It is no surprise to learn that an art dealer has closed down. It is a bit more surprising, however, when that dealer disappears without a trace. That is what happened in late March to Vrej Baghoomian, whose gallery, a virtual airplane hangar in SoHo, had been most closely associated with the work of Jean-Michel Basquiat.
Baghoomian had been pursued by his creditors, among them the New York financing firm Rosenthal and Rosenthal, which had been a partner with Baghoomian in some lucrative secondary-market transactions. (One angry creditor with a stick was stalking Baghoomian in the lobby of his gallery’s SoHo building on 28 March, the day the gallery bolted its doors shut.) Before opening his own gallery in the late 1980s, the Teheran-born Baghoomian was known to have operated a cash business in a SoHo basement where artists desperate for money could bring their works. That gallery was owned by Baghoomian’s cousin, the dealer Tony Shafrazi, also known for spray-painting Picasso’s “Guernica” at the Museum of Modern Art. Eventually Baghoomian came to represent Basquiat, when that artist had broken ties with his previous dealers (see The Art Newspaper No. 13, December 1991, p. 3). Baghoomian organised Basquiat’s last show in New York, and after Basquiat died of a drug overdose in the spring of 1988, just a few months after that show closed, Baghoomian claimed a fifty percent share of all the works in Basquiat’s estate, numbering in the hundreds.

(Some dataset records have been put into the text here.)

{"formula": "Rh₇Ti₄Ge₆", "sg": "Im3̄m, #229", "xc": "r²SCAN", "volume per atom [A^3/atom]": 14.9}
{"formula": "AlAgSeS", "sg": "Cc, #9", "xc": "AMSET without the carriers' screening of phonons (r²SCAN's bands fitted to HSE06's, with spin-orbit coupling)", "AMSET-calculated electron mobility μe at 600 K [cm2/V·s]": 85, "maximum n-type power factor at 600 K (AMSET) [μW/(cm K²)]": 4.4, "Seebeck coefficient calculated with AMSET at 600 K and an electron concentration of 10¹⁹ cm⁻³ [uV/K]": -197, "peak n-type ZT at 600 K with an assumed lattice thermal conductivity": 0.22, "second-best-axis μn at 600 K computed with AMSET [cm2/V·s]": 84, "Fröhlich scattering rate for electrons in the pristine material at 600 K [per ps]": 85.4}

First-principles data

crystal; symmetry; case; functional; result
PbTi2SnO6 (lead titanium tin oxide); P4/mmm; -; PBEsol; min. optical phonon freq. at Γ (imag. as negative) -176.0 cm^-1
Mg3SnSe2Te2; Pmmm; -; PBEsol; average volume per atom 24.8 Å3/atom
Hf3CrN4 (hafnium chromium nitride); Pm-3m; -; PBE; formation enthalpy -1.43 eV per atom
TiPd6Ge3Si3; P3m1; lattice fixed to that of TiCo6Ge3Si3; PBE; magnetic moment 0.04 μB per atom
Computed values

Compound, Space group, Method, Minimum optical phonon frequency ω_min at the Γ point (imaginary modes negative) [cm⁻¹]
LaBiAl₂O₆, "R3, #146", HSE06, 77.46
Calculated properties

## breaking of the Mo-O bond in a cluster model of MoO3, MoO2(OH)-OMoO2OH, on reaction with H2PO4⁻ in the aqueous phase, extra explicit waters: 3, etchant: 1 M, path: new group binds to the metal first
LC-ωPBE-D3(BJ)/SMD//B3LYP-D4 results
remark: this method missed its lab check; includes the metal's uptake of water; the metal may hold too few waters; forms with a further bridge, which can be much lower, were left out
Gibbs energy of the reactant complex relative to the separated reactants (25 °C): -34.5 kJ/mol
Gibbs energy of the first transition state relative to the separated reactants (Mo-O forms and H transfer, 25 °C): -32.7 kJ/mol
Gibbs energy of the intermediate relative to the separated reactants (with the bond whole and a new group other than water on the metal, 25 °C): -46.3 kJ/mol
Gibbs energy of the product complex relative to the separated reactants (25 °C): -29.9 kJ/mol

## aqueous cleavage of the Si-H bond of Si(OSiH3)(SiH3)(OH)-H (a cluster model of silicon with oxygen) by HF2⁻, 3 additional explicit water molecules, 1 M etchant, associative mechanism
DLPNO-CCSD(T)/CBS//B3LYP-D4 plus ωB97M-V/SMD solvation results
remark: this method missed its lab check
Gibbs energy of the reactant complex relative to the separated reactants (25 °C): 20.8 kJ/mol
Gibbs energy of the first transition state relative to the separated reactants (Si-F forms, 25 °C): 48.2 kJ/mol
Gibbs energy of the intermediate relative to the separated reactants (adduct, 25 °C): 31.0 kJ/mol
Gibbs energy of the second transition state relative to the separated reactants (Si-H breaks and H transfer, 25 °C): 50.2 kJ/mol
Gibbs energy of the product complex relative to the separated reactants (25 °C): -84.7 kJ/mol

## the aqueous cleavage of the Sc-O bond of Sc(OH)F(H2O)-OSc(OH)2(H2O) (a cluster model of Sc2O3) by acid hydrolysis with H3O⁺, 3 further explicit waters, etchant at 1 mol/L, hydrolysis
PBE0-D3(BJ)/SMD//B3LYP-D4 results
remark: this method missed its lab check; includes the metal's uptake of water; the metal may hold too few waters; forms with a further bridge, which can be much lower, were left out
Gibbs energy of the reactant complex relative to the separated reactants (25 °C): -95.4 kJ/mol
Gibbs energy of the transition state relative to the separated reactants (Sc-O breaks, 25 °C): -45.3 kJ/mol
Gibbs energy of the product complex relative to the separated reactants (25 °C): -59.2 kJ/mol

## wet-chemical oxidation by aqueous HO2⁻ of the Si-Si bond of SiF2-Si on a Si(100)-like edge of a 10-atom Si cage cluster passivated with H, 3 more waters included explicitly, 1 mol dm⁻³ etchant, oxidation proceeds stepwise
PBE0-D3(BJ)/SMD//B3LYP-D4 results
remark: this method missed its lab check
Gibbs energy of the reactant complex relative to the separated reactants (25 °C): 36.3 kJ/mol
Gibbs energy of the intermediate relative to the separated reactants (adduct, 25 °C): -33.8 kJ/mol
Gibbs energy of the second transition state relative to the separated reactants (Si-O forms, Si-Si breaks, O-O breaks and H transfer, 25 °C): -25.0 kJ/mol
Gibbs energy of the product complex relative to the separated reactants (25 °C): -538.4 kJ/mol

## aqueous cleavage of the Si-O bond of Si(OH)-O at a corner of the cage Si4O6, whose other corners bear H (a cluster model of SiO2) by HF with H3O⁺, 3 additional explicit water molecules, 1 M preassociated etchant, associative pathway
PBE0-D3(BJ)/SMD//B3LYP-D4 results
remark: this method missed its lab check
Gibbs energy of the reactant complex relative to the separated reactants (25 °C): 29.6 kJ/mol
Gibbs energy of the first transition state relative to the separated reactants (Si-F forms and H transfer, 25 °C): 50.0 kJ/mol
Gibbs energy of the intermediate relative to the separated reactants (adduct, 25 °C): 42.4 kJ/mol
Gibbs energy of the second transition state relative to the separated reactants (Si-O breaks and H transfer, 25 °C): 41.9 kJ/mol
Gibbs energy of the product complex relative to the separated reactants (25 °C): -60.8 kJ/mol

## the aqueous oxidation of the Si-Si bond of SiH-Si across the dimer of a nine-atom cage cut from Si(100) and capped with H (a cluster model of silicon) by H2O2, 3 further explicit waters, etchant at 1 mol/L, multistep oxidation
r²SCAN-D4/SMD//B3LYP-D4 results
remark: this method missed its lab check
Gibbs energy of the reactant complex relative to the separated reactants (25 °C): 25.9 kJ/mol
Gibbs energy of the intermediate relative to the separated reactants (with the bond whole, 25 °C): 93.2 kJ/mol
Gibbs energy of the second transition state relative to the separated reactants (Si-O forms, Si-Si breaks and O-O breaks, 25 °C): 90.4 kJ/mol
Gibbs energy of the product complex relative to the separated reactants (25 °C): -439.1 kJ/mol

## aqueous cleavage of the Si-Si bond of Si(OH)-Si under the dimer of a nine-atom cage cut from Si(100) and capped with H (a cluster model of silicon) by water, model with 3 extra explicit waters, reacting directly in pure water without forming an adduct
Calculations on a substitutional Nb impurity at the Ag site (Nb_Ag) (site 2 of 2) in Ag3AsS4 (Pmn2_1) (1 of 12 replaced) with DFT-LDA (remark: doubtful: it includes the strain energy of another functional's geometry) yield a substitution energy of -1.6 eV.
First-principles data

We ran r2SCAN meta-GGA on the bcc Mo(110) / Al2Mo-terminated R-3c Al5Mo(0001) junction (bottom-up, matched 15:5 in-plane cells, ≤ 2.7% lattice strain, aligned close-packed directions) (remark: this method missed its lab check; an idealized interface) and found that its interfacial work of adhesion, Al₅Mo overlayer on Mo is 4.36 J/m².

We ran r2SCAN ΔSCF on r2SCAN+rVV10 geometries on a Hf atom (in C4H12HfN2; bonded to 2 N, and to 4 O of the surface) of the adsorbed product of the step O-H* + O-Hf(NMe2)3* → (O)2Hf(NMe2)2* + HNMe2 (earlier: Hf(NMe2)4 binds at O-H and loses NMe2 as HNMe2) on hydroxylated monoclinic HfO2(-111), with 2.3 terminal OH and 2.3 bridging OH per nm² (coverage 0.76 per nm²) (remark: its lab check passed, but had no case like this; its calibration, in a metal, may not carry over; the product may have lower forms; less sure for a transition metal in a compound) and found that its Hf 4f7/2 core ionization energy (relative to the vacuum level of the surface with no adsorbate, calibrated using one experimental peak) is 20.34 eV.

We ran ωB97M(2)//PBE0-D3(BJ) on the gas-phase reaction SiMe2Cl2 + H2O → SiMe2Cl(OH) + HCl and found that its reaction enthalpy at 298 K is -5.0 kJ mol⁻¹.

When the gas-phase reaction Ta(NtBu)(OtBu)3 → Ta(NtBu)(OH)(OtBu)2 + Me2C=CH2 is calculated with r2SCAN-D4//PBE0-D3(BJ) (remark: not checked against measurements), the reaction enthalpy at 298 K is 78.0 kJ mol⁻¹.

When an N atom (bonded to H and 2 C, and to Mo of the surface) of intact adsorbed HNMe2 on uncovered (110) face of molybdenum (surface coverage 0.89 nm⁻²) is calculated with PBEsol ΔSCF on r2SCAN+rVV10 geometries (remark: not checked against measurements), the core-level N 1s binding-energy shift (relative to N bonded to H and 2 C in gaseous HNMe2, after adding the adsorbate-free surface's work function) is -0.13 eV.

When atomic F adsorbed on α-cristobalite SiO2(101) with 4.9 Si-H per nm² (coverage of 0.61 nm⁻²) is calculated with r2SCAN+rVV10 (remark: at best metastable, as a reacted form is lower in r2SCAN+rVV10; a bond of the surface opens), the net charge of the adsorbed species by Bader partitioning is -0.87 e, the vacuum-level change caused by the adsorbate is 0.20 eV and the unsigned net spin moment of the adsorbate by Hirshfeld population analysis is 0.00 μB.

When H₂Se adsorbed on Si(111)-(1×1)-H with monolayer H termination of the top Si atoms (undissociated, 0.87 molecules/nm²) is calculated with ωB97M-V//r2SCAN+rVV10 (remark: not checked against measurements), the adsorption energy, negative when adsorption is favourable is -0.15 eV.

When a Be dopant on an Al site in corundum (Al₂O₃) (q = -1, with off-site relaxation of the beryllium atom) is calculated with DFT (PBEsol), the Be–O distance for the 3 nearest O atoms among the neighbors of Be and of its initial site is 1.65 Å, the Be–O bond-stretching force constant k (3 closest O among the neighbours of Be and of its original site) is 5.3 eV/Å², the length of the 4th to 6th shortest Be···O contacts among O atoms neighboring Be or its site before relaxation is 2.41 Å and the Be–O bond-stretching force constant (4th to 6th closest O atoms among the neighbours of Be and of its original site) is -2.4 eV/Å².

- diamond cubic elemental silicon (Fd-3m), germanium–vacancy pair (Ge_Si–Vac_Si), global-minimum configuration found for each charge state: hybrid DFT (HSE06) (remark: it may have changed its form) strain-induced shift in formation energy for the lowest-energy defect orientation, uniaxial stress along [110], +1% strain, q = +1, E_F = E_VBM 8 meV
- zinc-blende SiGe (F-43m), Hg on Si's site, an ordered alloy, in its lowest form at each charge: hybrid DFT (HSE06) (remark: the spin is unsure; it may have changed its form; not checked against measurements) ΔE_form (+1% strain, uniaxial stress ∥ [110], q = 0, most stable orientation) -94 meV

At the time of Baghoomian’s disappearance, he was engaged in a bitter legal battle with the Basquiat estate, a battle that appeared to be weighing decisively in the estate’s favour. The Basquiat estate is after twenty or so paintings, which Baghoomian says he sold for cash immediately after Basquiat’s death.
Those paintings have still not been recovered, and with Baghoomian’s departure, there is a void of knowledge about Basquiat’s last work. Baghoomian was the only dealer close to the artist at that time. The dealer has also become something of a legend for his expertise in detecting the growing number of Basquiat fakes, an issue that is bound to attract further attention as the first retrospective of Basquiat’s entire career opens at the Whitney Museum of American Art in New York this autumn.